Mine Watch (Various)

A number of recent mining watch stories.

Kansanshi Copper Mine profits have been soaring of late. In 2011 it recorded a 19 per cent increase in gross profit as compared to the 2010 figures, mainly due to the high copper prices that occurred throughout the year. According to financial and production results it raked US$1.2 billion profit as compared to US$ 998.4 million, was recorded in 2010.

The much anticipated Trident project appears to be taking shape. Investment is now projected at $2.4bn up from the $1bn. Zambia has seen large promises of new investment fail to materialise (who remembers the great Zhongui Mining Group project which promised to deliver 34,000 jobs?), but this indeed looks like the real deal.

Konkola Copper Mines (KCM) has invested at least K2.5 billion in the sustainable livelihood enhancement project for four communities in Chililabombwe. The project’s objective is to improve household food security for 80 per cent of the 360 targetted families and increase income by at least 50 per cent through sale of agricultural products, among others.

The Government has now categorically stated that it will not reintroduce a mining windfall tax. Alexander Chikwanda has gone as far as to call those who agitate for reintroduction of the windfall tax as lunatics, which presumably includes this long list of prominent people, including many members of the Government.

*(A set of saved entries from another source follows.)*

Co7 0.00088 0.00155 0.00200
Co8 -0.00255 0.00095 -0.00077
Re1 -0.01384 0.00892 0.00262
Re2 0.00871 -0.00085 0.00568
Re3 -0.00460 0.01861 0.01038
Re4 0.00263 0.00333 -0.00348
Re5 -0.00069 -0.00382 -0.00433
Re6 0.00199 0.00220 -0.00333
Re7 -0.00028 0.00031 0.00439
Re8 0.00099 0.00394 0.00320
Re9 -0.00431 -0.00302 0.00310
Re10 -0.00962 0.00774 -0.00780
Re11 -0.01350 0.00154 0.00311
Re12 0.00439 -0.00184 0.00088
Re13 0.26124 0.03992 -0.03188
Re14 0.00506 -0.00415 0.00255
Re15 -0.02197 -0.01966 0.00303
Re16 -0.00247 0.00391 -0.00464
Re17 -0.00153 -0.00518 -0.00230
Re18 -0.00520 -0.00209 0.00093
Re19 -0.00152 -0.00706 0.01136
Re20 0.00038 0.00305 0.00385
Re21 -0.00513 -0.00189 0.00210
Re22 -0.00675 0.00772 -0.00280
Re23 -0.01036 -0.00535 -0.01019
Re24 0.00102 -0.00232 -0.00726
Re25 -0.01265 0.00816 -0.00003
Re26 -0.05352 -0.01732 0.01735
Re27 -0.00022 -0.00913 0.00506
Re28 0.00339 0.00234 -0.00342
Re29 -0.00009 -0.00590 -0.00134
Re30 -0.00836 0.00218 -0.00605
Re31 0.00001 -0.00147 0.00161
Re32 -0.00024 0.00411 0.00150
Re33 -0.00386 -0.00395 0.00116
Re34 -0.01258 0.02015 0.00368
Re35 -0.01639 0.01239 -0.01239
Re36 0.01172 -0.01045 -0.00260
Re37 -0.00705 0.00053 0.00217
Re38 0.00599 0.01000 0.00424
Re39 0.00423 -0.00598 0.00249
Re40 0.00246 0.00037 -0.00569
Re41 -0.00593 -0.00372 -0.00521
Re42 0.00188 0.00432 -0.00268
Re43 -0.00223 -0.00491 -0.00334
Re44 -0.00038 0.00388 0.00179
Re45 -0.00186 -0.00180 0.00318
Re46 -0.00652 0.00117 0.01150
Re47 -0.01055 -0.00045 -0.00243
Re48 0.01176 -0.00815 -0.00359
Au1 0.00163 0.00132 0.00000
Au2 0.00338 0.00017 -0.00016
Au3 -0.01949 -0.03177 0.00136
Au4 -0.02579 0.01339 0.02255
Au5 -0.00113 -0.00056 -0.00030
Au6 -0.00428 -0.00042 0.00082
Au7 -0.01666 -0.03135 0.00015
Au8 -0.00075 -0.00031 -0.00050

Re13 moved by -0.00661 0.01346 0.00000
Co1 -0.00868 0.01257 -0.01030
Co2 -0.00158 0.00255 -0.00192
Co3 0.00068 -0.00031 0.00124
Co4 -0.00187 0.00088 -0.00152
Co5 0.00007 -0.00048 0.00090
Co6 0.00057 -0.00151 0.00169
Co7 -0.00056 -0.00036 0.00193
Co8 -0.00214 0.00122 -0.00180
Re1 -0.01507 0.00746 0.00306
Re2 0.00838 0.00425 0.00568
Re3 -0.01277 0.06289 0.01910
Re4 0.00405 0.00326 -0.00275
Re5 -0.00033 -0.00348 -0.00462
Re6 -0.00480 0.00535 -0.00639
Re7 -0.00011 0.00166 0.00372
Re8 0.00072 0.00470 0.00180
Re9 -0.00386 -0.00242 0.00281
Re10 -0.01746 0.00953 -0.00911
Re11 -0.02261 0.00381 0.00495
Re12 0.00457 -0.00030 0.00118
Re13 0.07970 -0.26802 -0.02691
Re14 0.00761 -0.00255 0.00156
Re15 -0.00234 -0.01019 0.00441
Re16 0.00044 0.00717 -0.00478
Re17 0.00082 -0.00225 -0.00617
Re18 -0.00080 -0.00573 -0.00121
Re19 0.00367 0.00309 -0.00241
Re20 0.00118 0.00320 0.00342
Re21 -0.00329 -0.00112 0.00138
Re22 -0.00440 0.01108 0.00000
Re23 -0.00460 0.00269 0.01072
Re24 0.00159 -0.00048 -0.00770
Re25 -0.01338 0.00838 -0.00016
Re26 -0.01682 -0.00571 0.00795
Re27 0.00510 -0.00687 0.00536
Re28 0.00313 0.00301 -0.00342
Re29 -0.00159 -0.00436 -0.00195
Re30 -0.00181 -0.00179 -0.00228
Re31 0.00063 -0.00062 0.00179
Re32 0.00030 0.00508 0.00253
Re33 -0.00344 -0.00384 0.00218
Re34 -0.00646 0.01187 0.00168
Re35 -0.01194 0.00542 -0.00983
Re36 0.01334 -0.00741 -0.00271
Re37 -0.00291 0.00728 0.00228
Re38 0.00203 0.03739 0.00199
Re39 0.00487 -0.00261 0.00278
Re40 0.00486 0.00331 -0.00204
Re41 -0.00399 0.00020 -0.00433
Re42 -0.00323 0.00662 -0.00001
Re43 0.00409 0.00527 0.00971
Re44 -0.00028 0.00469 0.00226
Re45 -0.00193 -0.00120 0.00386
Re46 0.00288 0.01137 -0.01217
Re47 -0.00992 0.00201 -0.00482
Re48 0.01317 -0.00591 -0.00361
Au1 0.00100 0.00254 -0.00038
Au2 0.00295 -0.00072 0.00006
Au3 0.02159 0.03262 -0.00003
Au4 -0.02411 0.01492 0.02163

Finally, the suspension on the issuance of new mine licences has been lifted.  Mines Minister Christopher Yaluma said the issuance of all "non-mining rights" such as prospecting would resume with immediate effect as well as those for small-scale and artisinal mining, with the ban remaining on new permits for larger mining operations and mineral processing.

1 comment:

  1. The issue of Windfall tax is delicate one and that if we want to risk losing the investments already accrued in the mining sector, then Govt can go ahead and introduce the tax. To protect the existing investments, government come with a loyalty tax of 6%. This is better than nothing at all. In as much as we want to gain a lions share, we need to keep an open dialogue to see more corporate incentives by mine owners in social and environmental as well economical matters in the mining towns.